■ What is being asked:
Give again, word for word, each line below starting at the one that contains "Calculations on In$_5$CuY" and ending at the one that contains "With DFT (r2SCAN), we obtain for Zn$_3$Cd$_2$S$_2$Se$_3$".

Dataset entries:
Calculated properties

orthorhombic MnCoNi2 (Pmmm), biaxially strained by +1.5% in the (001) plane, cell otherwise fixed | MEAM (force field) | elastic strain energy: 6.472 meV/atom | mean in-plane stress σ∥ (positive = tensile): 5.886 GPa
monoclinic Sb2Ga2SSe5 (Cm), ε_[001] = +1.5%, uniaxial | rev-vdW-DF2 | elastic strain energy: 0.918 meV/atom | uniaxial stress (tension positive): 0.870 GPa
orthorhombic Ni5Ag3 (Fmmm), -3.6% axial strain along [100] at fixed cross-section | PET-OMat-S (machine-learned potential) | elastic strain energy: 14.65 meV/atom | uniaxial stress (tension positive): -10.53 GPa
monoclinic CdSiO3 (P2_1/c), +2% axial strain along [010] at fixed cross-section | PET-OMat-S+D3(BJ) (machine-learned potential) | elastic strain energy: 3.170 meV/atom | uniaxial stress (tension positive): 3.745 GPa
tetragonal Ge (P4_32_12), +1.5% biaxial strain parallel to (100) | PET-OMat-S (machine-learned potential) | elastic strain energy: 3.810 meV/atom | mean in-plane stress σ∥ (positive = tensile): 1.781 GPa
tetragonal Rb2CaMgSb2 (P-4m2), ε_[001] = +0.5%, uniaxial | PBEsol | elastic strain energy: 0.063 meV/atom | uniaxial stress (tension positive): 0.126 GPa
CeRu2As2 (I4/mmm), +1% biaxial strain in the (001) plane | PET-OMat-S (machine-learned potential) | elastic strain energy: 2.357 meV/atom | mean in-plane stress σ∥ (positive = tensile): 2.074 GPa
YWO4 (Cmmm), +1.5% biaxial strain in the (010) plane | SevenNet-l3i5 (machine-learned potential) | elastic strain energy: 8.535 meV/atom | mean in-plane stress σ∥ (positive = tensile): 6.495 GPa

PBE+D3(BJ) predicts that an atomically thin sheet of tin tantalum vanadium sulfide (SnTaVS$_6$) (space group P312) (1 layer) has a DOS near E$_F$ (about ±0.2 eV) of 0.626 states/eV per atom, a spin polarisation of the electronic states near the Fermi level of 62.25 % and a max. atomic spin moment m$_s$ of 1.284 μB.
r²SCAN predicts that a slab cut parallel to the (11$\bar{2}$0) plane of intermetallic ThCd$_2$ (about 8 Å thick, with La for the outermost Th) (remark: doubtful) has a DOS near E$_F$ (about ±0.2 eV) of 0.837 states/eV per atom.
PBE+D3(BJ) predicts that InGaO2 (space group P3m1) (remark: doubtful) has a DOS near E$_F$ (about ±0.2 eV) of 0.117 states/eV per atom.
PBE predicts that a (001) film of VO2 (about 7 Å thick) has a DOS near E$_F$ (about ±0.2 eV) of 0.453 states/eV per atom, a spin polarisation of the electronic states near the Fermi level of 95.19 % and a max. atomic spin moment m$_s$ of 0.742 μB.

DFT results

formula; symmetry; functional; result
MoW₃Se₂S₆; P3m1; r²SCAN+rVV10; average volume per atom 18.7 Å^3/atom
URa₂S₄; Pbam; HSE; theoretical energy band gap 2.55 eV
Fe₂Tl₃Se₄; C2/m; r²SCAN+rVV10; formation energy -0.43 eV per atom
ZrHf₂Ce₃P₆; C2/m; r²SCAN; formation energy -1.61 eV per atom
C6H5O7PSSn2; P-1; r²SCAN+rVV10; "CB effective mass m_n* within the layers 2.5 m_e; DOS effective mass m_d* of the conduction band 5.2 m_e; conduction band effective density of states N_c at 300 K 3e+20 cm^-3; CB1–CB2 separation 0.12 eV; effective mass (holes) 4.0 m_e; hole effective mass parallel to the layers 3.4 m_e"
ZrRh2Pd; P4/mmm; r²SCAN; "average atomic basin volume of zirconium from Bader analysis 12.0 Å³; average atomic basin volume of rhodium from Bader analysis 16.7 Å³; average atomic basin volume of palladium from Bader analysis 16.3 Å³"
Ni₂MgSi₂; I4/mmm; r²SCAN; "Ni 3d electron count per atom (filled states) 8.9; Ni 3d-band center vs. E_F (occupied states) -2.65 eV; Si 3p electron count per atom (filled states) 3.4; Si 3p-band center vs. E_F (occupied states) -4.11 eV"
NpK₃Br₆; P2₁/c; r²SCAN+rVV10; Np magnetic moment 3.76 μB
Zr₄NS; I4₁md; r²SCAN; "imaginary part of the interband dielectric function at 3 eV 14; imaginary part of the interband dielectric function at 5 eV 7.0"
TiMnTe₄; C2/m; r²SCAN+rVV10; bulk modulus B 33 GPa
Sc₂SiO₅ (scandium monosilicate); I4₁/amd; GW (G₀W₀@r²SCAN); theoretical energy band gap 5.79 eV
BaNa₄Si₂Se₆; C2; r²SCAN+rVV10; "DOS effective mass m_d* of the conduction band 1.6 m_e; conduction band effective density of states N_c at 300 K 5.2e+19 cm^-3; CB1–CB2 separation 0.20 eV; effective mass (holes) 2.1 m_e; m*_DOS,h 2.8 m_e; valence-band effective DOS at 300 K 1.2e+20 cm^-3"
Ir₂NiF₈; C2/m; r²SCAN+U shifted to the HSE06 gap; "refractive index for 589 nm light polarised parallel to the b-axis 2.01; refractive index (589 nm, 15° from c) 2.41; real part of the refractive index at 589 nm with the electric field 33° off the a axis 3.13"
AlCaSr; Cmcm; r²SCAN; "magnetisation μ_0M 0.041 T; spin polarization ratio at the Fermi level 2 %"
PuLi₈O₆; R3̄; r²SCAN; "size of the spin moment per plutonium atom with spin-orbit interaction included 3.40 μB; total spin mag. moment incl. SO coupling 3.85 μB per formula unit"
2H-tantalum(IV) selenide; P6₃/mmc; r²SCAN+rVV10; "elastic modulus c11 171 GPa; elastic modulus c12 53.0 GPa; elastic modulus c13 9.0 GPa; elastic modulus c33 42.5 GPa; elastic modulus c44 12.5 GPa"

DFT results

With DFT (r2SCAN), we obtain for Zn$_2$Hg$_2$MgS$_5$ (No. 119) a heat of formation of -0.8 eV atom⁻¹.

Calculations on PtMo$_2$W (No. 40) with PET-MAD-S 1.6 (machine-learned potential) yield a G$_{VRH}$ of 99.70 GPa, an isotropic Young's modulus in the Voigt–Reuss–Hill (VRH) scheme of 263.5 GPa, a ν (Hill average) of 0.322, a polycrystalline P-wave velocity of 4.987 km/s, an aggregate shear-wave velocity V$_S$ of 2.557 km/s and a θ$_D$ from the mean sound velocity of 341.7 K.

With MACE-MPA-0 (machine-learned potential), we obtain for TaNb$_3$AsBi$_3$ (No. 25) (uniaxial strain ε = -1.2% along [010]) a minimum optical phonon frequency ω$_{min}$ at the Γ point (imaginary modes negative) of 28.69 cm⁻¹.

Calculations on CdSn3TeSSe2 (Amm2) with DFT (LDA) yield a volume of 26 A^3/atom.

Calculations on In$_5$CuY (No. 123) with DFT (r2SCAN) yield a minimum optical phonon frequency ω$_{min}$ at the Γ point (imaginary modes negative) of 62.18 cm⁻¹.

Calculations on Al$_2$GaP$_2$N (No. 44) with LAK yield a reciprocal of the direction-averaged inverse hole effective mass of 0.386 m₀.

With vdW-DF2, we obtain for SnAgSb (No. 216) (uniaxial strain ε = +2.25% along [001]) (remark: doubtful) a minimum optical phonon frequency ω$_{min}$ at the Γ point (imaginary modes negative) of -35.66 cm⁻¹.

With DFT (r2SCAN), we obtain for Zn$_3$Cd$_2$S$_2$Se$_3$ (No. 44) (uniaxial strain ε = -0.75% along [010]) a volume of 24 A^3/atom.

Experiment gives unstrained PbZrO3 (Amm2) a volume of 14.36 Å³/atom (diffraction). CHGNet 0.3.0+D3(BJ) (machine-learned potential) predicts that PbZrO3 (Amm2) (+1.6% biaxial strain in the (001) plane) has a V/N of 15.1 Å³/atom.
PBEsol gives titanium nitride (Ti$_{8}$N$_{5}$) (P-4m2) (-0.75% biaxial strain in the (100) plane) a V/N of 11.2 Å³/atom.
GFN1-xTB (tight binding) predicts that ordered In$_{0.5}$Ga$_{0.5}$N (P3m1) has a V/N of 15.0 Å³/atom.
LDA gives CdPbSTe (R3m) a V/N of 25.7 Å³/atom.
As measured, V2O5 (Pmmn) at ambient pressure has a volume of 12.65 Å³/atom (diffraction). r2SCAN+D3(BJ)-ATM gives α-V$_{2}$O$_{5}$ (Pmmn) (at 2 GPa) a V/N of 12.1 Å³/atom.
rVV10 gives ordered GaTe$_{0.25}$Se$_{0.75}$ (P3m1) (+1.5% uniaxial strain along [11-20]) a V/N of 27.4 Å³/atom.
PW91 predicts that Ge6SSe5 (C2/m) has a V/N of 23.0 Å³/atom.
In experiments on InS (Pnnm), the volume is 23.29 Å³/atom (diffraction). MACE-MPA-0 (machine-learned potential) predicts that indium sulfide (InS) (I4/mcm) has a V/N of 27.0 Å³/atom.
CHGNet 0.3.0 (machine-learned potential) gives titanium niobium oxide (TiNbO$_{4}$) (Cmmm) a V/N of 11.5 Å³/atom.
In experiments on ZnTe (F-43m), the volume is 28.08 Å³/atom (diffraction). LDA gives zinc-blende ZnTe a V/N of 27.9 Å³/atom.
PET-OMat-S (machine-learned potential) gives TaVCN (P3m1) (+1.5% biaxial strain in the (10-10) plane) a V/N of 10.3 Å³/atom.
In experiments on BaSb2O6 (P-31m), the volume is 15.59 Å³/atom (294 K, diffraction). PBEsol predicts that BaSb$_{2}$O$_{6}$ (P-31m) has a V/N of 15.7 Å³/atom.
Experimentally, LiCl (Fm-3m) has a volume of 17.00 Å³/atom (diffraction). MACE-MPA-0 (machine-learned potential) gives wurtzite LiCl a V/N of 21.5 Å³/atom.
PBEsol gives W$_{3}$VGeSi$_{7}$ (Cm) a V/N of 13.4 Å³/atom.
MEAM (force field) predicts that intermetallic TiCo (Pm-3m) (-3% biaxial strain in the (001) plane) (remark: not the ground state) has a V/N of 12.1 Å³/atom.
PBEsol predicts that indium gallium antimonide (In$_{2}$GaSb$_{3}$) (P-3m1) has a V/N of 26.0 Å³/atom.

First-principles data

Q: What does r²SCAN give for Ti4AlSiC2 (space group Pm) (at 10 GPa)?
A: The DOS within ~0.2 eV of EF is 0.368 states/eV per atom.

Q: What does SCAN give for an atomically thin sheet of SnHgSe₂ (remark: doubtful)?
A: The conduction band minimum below the vacuum level is 4.21 eV.

Task: estimate the PW91 result for an atomically thin sheet of germanium monoxide (GeO).
Answer: mean in-plane stiffness (2D Young's modulus) 68.58 N/m

Task: estimate the PBE result for Ni₂H (space group R3̄m) (spins ferromagnetic).
Answer: magnetic moment per atom 0.14 Bohr magnetons per atom

Q: What does PET-OMat-S+D3(BJ) (machine-learned potential) give for ordered In₀.₂Ga₀.₈As (space group I4̄)?
A: The bulk modulus B0 is 62 GPa.

Task: estimate the Stillinger-Weber (force field) result for Cd4HgS5 (space group Imm2) (+3% biaxial strain in the (001) plane) (remark: without LO-TO splitting).
Answer: maximum zone-center phonon frequency (no LO-TO splitting) 374 cm^-1

Task: estimate the r2SCAN+D3(BJ) result for tin tetrachloride (SnCl₄) (space group P2/c) (+2.4% biaxial strain in the (001) plane).
Answer: energy difference ΔE with respect to the unstrained lattice 1.296 meV/atom and average in-plane stress (σxx + σyy)/2 (tensile > 0) 0.472 GPa

Q: What does PET-OMAD-S+D3(BJ) (machine-learned potential) give for CaMg7Si4 (space group P-43m)?
A: The ΔHf is -0.19 eV/atom.

Task: estimate the HSE06 result for ordered Sn₀.₅Ge₀.₅Te (space group Pm) (remark: doubtful: the step to a band edge, which was taken from another method's bands, may not hold here).
Answer: calculated E_gap 0.53 eV

Q: What does HSE06@PBE give for BiSb₃Se₂Te₄ (space group Cm) (remark: doubtful: the step to a band edge, which was taken from another method's bands, may not hold here)?
A: The calculated E_gap is 0.00 eV.

Task: estimate the PBE result for ordered NaBiS₁.₅Se₀.₅ (space group Imm2) (-3.6% uniaxial strain along [010]).
Answer: energy difference ΔE with respect to the unstrained lattice 13.58 meV/atom and stress along the uniaxial loading direction (positive for tension) -5.036 GPa

Task: estimate the PBE result for Ca₂SiCO₆ (space group R32) (-1.2% biaxial strain in the (0001) plane).
Answer: perpendicular strain ε⊥ along the (0001) normal 1.399 %

Task: estimate the PBE0 result for berthierite (FeSb₂S₄) (space group Pnma) (remark: doubtful).
Answer: calculated direct band gap 2.633 eV

Q: What does r2SCAN+D3(BJ) give for lanthanum copper oxyselenide (LaCuOSe) (space group P4/nmm) (-0.8% biaxial strain in the (001) plane)?
A: The energy difference ΔE with respect to the unstrained lattice is 1.248 meV/atom and the average in-plane stress (σxx + σyy)/2 (tensile > 0) is -1.328 GPa.

Q: What does HSE06@PBE give for an atomically thin sheet of CdPb₅O₆ (+1% uniaxial strain in its plane, at right angles to a shortest lattice vector, other dimensions held)?
A: The conduction band minimum below the vacuum level is 2.10 eV.

Task: estimate the PBE result for Ta₂Nb₂CN₃ (space group Cm) (-1.5% uniaxial strain along [100]).
Answer: mean atomic volume 10.9 Å3/atom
Simulation summary

When Sn₄SSe₂Te (R3m, no. 160) is calculated with DFT-HSE06, the formation energy from the elements is -0.34 eV/atom. When HgPbTe₂ (C2, no. 5) is calculated with MACE-MPA-0 (machine-learned potential), the formation energy from the elements is -0.21 eV/atom. We ran DFT-r2SCAN on SnTa₄C₂S (P6̄m2, no. 187) and found that its formation energy from the elements is -0.62 eV/atom. We ran DFT-r2SCAN on GaPt₄Mg₃ (P4/mmm, no. 123) and found that its formation energy from the elements is -0.84 eV/atom.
## IrSb (P63/mmc), r2SCAN structure
LAK results
remark: the lattice has imaginary phonons at 295 K in one or more functionals
Fermi velocity averaged over the Fermi surface: 9.39 ×10⁵ m/s

## bare Mo(110) versus amorphous Si3N4 with 4.3 NH2 and 4.3 NH per nm², initial uptake of Mo(CO)6 with no inhibitor, precursor at 10 Pa
transition-state theory on rev-vdW-DF2//r2SCAN+rVV10 (no better than guessing on published processes) results
remark: this method missed its lab check on sticking probabilities; first steps on ideal surfaces, not a film's selectivity; one patch of a glass that a learned potential made; the slab has a lower form; this approach missed its lab check on selectivity; uptake on Mo(110) may be too high
log10 of the relative uptake rate on Mo(110) versus Si3N4 at 150 °C: 13.2
log10 of the relative uptake rate on Mo(110) versus Si3N4 at 250 °C: 11.5
log10 of the relative uptake rate on Mo(110) versus Si3N4 at 350 °C: 10.3

## amorphous In-Ga-Zn-O (In:Ga:Zn = 1:2:1), Ga atom (with a share of the trapped electrons; neighbours O at 1.84, 1.91 and 1.97 Å; nearest metal In at 2.55 Å; 2.6 Å from the defect) at an O vacancy holding one H (charge -1; as H on metal; the missing O was bonded to 1 In, 1 Ga and 1 Zn; nearest metals In at 2.0 Å, Zn at 2.1 Å, Ga at 2.6 Å, Ga at 3.2 Å and Zn at 3.5 Å)
LAK on r2SCAN geometries results
remark: such values missed their lab check; a learned potential made the glass; metals trap two of the electrons, and in HSE06 such forms are almost never as stable as charge +1; includes a lasting rearrangement of the glass
gallium-71 quadrupolar coupling C_Q: 28.2 MHz
electric-field-gradient (EFG) asymmetry η: 0.28

## BN (F-43m), Ga on B's site, with the pure elements as reservoirs
DFT-HSE06 results
remark: not checked against measurements
formation energy with the Fermi level at midgap: 4.72 eV
stable charge state q at midgap EF: 0.00 e
formation energy at the VBM for charge state 0: 4.72 eV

■ Your solution:
Calculations on In$_5$CuY (No. 123) with DFT (r2SCAN) yield a minimum optical phonon frequency ω$_{min}$ at the Γ point (imaginary modes negative) of 62.18 cm⁻¹.

Calculations on Al$_2$GaP$_2$N (No. 44) with LAK yield a reciprocal of the direction-averaged inverse hole effective mass of 0.386 m₀.

With vdW-DF2, we obtain for SnAgSb (No. 216) (uniaxial strain ε = +2.25% along [001]) (remark: doubtful) a minimum optical phonon frequency ω$_{min}$ at the Γ point (imaginary modes negative) of -35.66 cm⁻¹.

With DFT (r2SCAN), we obtain for Zn$_3$Cd$_2$S$_2$Se$_3$ (No. 44) (uniaxial strain ε = -0.75% along [010]) a volume of 24 A^3/atom.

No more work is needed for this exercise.